If you’ve ever been on a workout or diet plan, then you know many incorporate a “cheat day.” Once a week, you ditch your clean eating and indulge in a slice of pizza, a cheeseburger or an ice cream cone (if not a full container). It’s a way to reward yourself for sticking to your plan six days out of the week and to ensure you aren’t depriving yourself, which is why many people fall off the wagon. A fun fund is like a cheat day for your finances – a sum of money that allows you to, in a somewhat organized way, go off the rails.
How it works.
Fun money often gets lumped into your entertainment, restaurant or even your miscellaneous fund. But a fun fund is none of these. Rather, it’s a separate amount to spend however you want, whenever you want – i.e. on impulse. The point of having the fund is to keep you from whiffing on reaching your other financial goals.
How big should it be?
“It’s a balancing act, obviously if you’re off track for retirement or you don’t have a safety net, your fun fund should not be big at all,” says Nick Holeman, Certified Financial Planner at Betterment. Start small – by putting aside $20 a week.

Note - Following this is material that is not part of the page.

| Crystal | Method | Remark | Formation energy per atom (ΔE_f) [eV atom⁻¹] |
|---|---|---|---|
| amorphous As46Al46Ti8 oxynitride with 26% N | ML-r2SCAN | a learned potential made the glass | -2.12 |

If that doesn’t seem to be getting in the way of your other financial goals, including the emergency cushion you’re trying to build, the credit card debt you’re paying down on schedule, and the 401(k) contributions you’re making, you can slowly bump it up.
Why you need it.
Even if you’re on a strict budget or debt repayment plan, if you don’t build a little fun into your budget you’re likely to blow it. “If you don’t take the time to spend on yourself or someone else, you are going to get burnt out,” says Holeman. “It’s a way to recharge your batteries so to speak.” That’s important because saving for long term goals like retirement – when the reward is 20, 30 even 40 years away – is difficult. We do it because we know we have to, but it’s also easy to wonder what you’re getting in real time for all of the hard work you’re doing. Having the ability – permission even – to indulge yourself in the short term can help you stave off the feeling of deprivation and therefore help you stick to your goals.
How to build it.
The best way to build your fun fund is the way you build any other fund – automatically. New York-based Certified Financial Planner Randy Breidbart suggests: “Treat it as another 401k plan with a shorter horizon and with fun as your goal.” As I noted earlier,
the amount you budget could be $10 or $100. It all depends on your income, debt and long-term goals.

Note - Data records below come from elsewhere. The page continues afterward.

Compound  Space group  Case  Method  Result
Ge₇NiO₄₈V₁₆  Aea2  -  ML-r²SCAN+U  log moment slope with log volume 0.4
lithium selenide  Fm3̄m  -  ML-DFT-HSE06  electronic polarisability 6.4 Å³ per formula unit
BaNiF5  P212121  -  ML-r²SCAN+U  volume 14 Å³ per atom
B₂Rh₅Sr₂  R3̄m  -  ML-DFT-r2SCAN  sunlight absorbed by an opaque piece 40 %
GaBi9SbIr4  P1  -  ML-DFT-r2SCAN  volume 26 Å³ per atom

You can also kick in your fund with windfall money, perhaps a portion of that forthcoming tax refund, or the check Grandma still sends every year on your birthday. (Thanks, Grandma!)
Where you keep the fund may depend on how you plan to use it. “For a short term fun fund, you can put it into an everyday [savings] account,” says Breidbart. “For longer term goals [more than three to five years away] or more expensive fun stuff, you could put your fund into a low to moderate risk diversified mutual fund.”
And if you spend your fun money and find yourself back at square one? That’s okay, that’s what it is meant for. Start replacing it the same way you built it — bonuses, tax refunds, unexpected windfall and automatically setting money aside from your paycheck.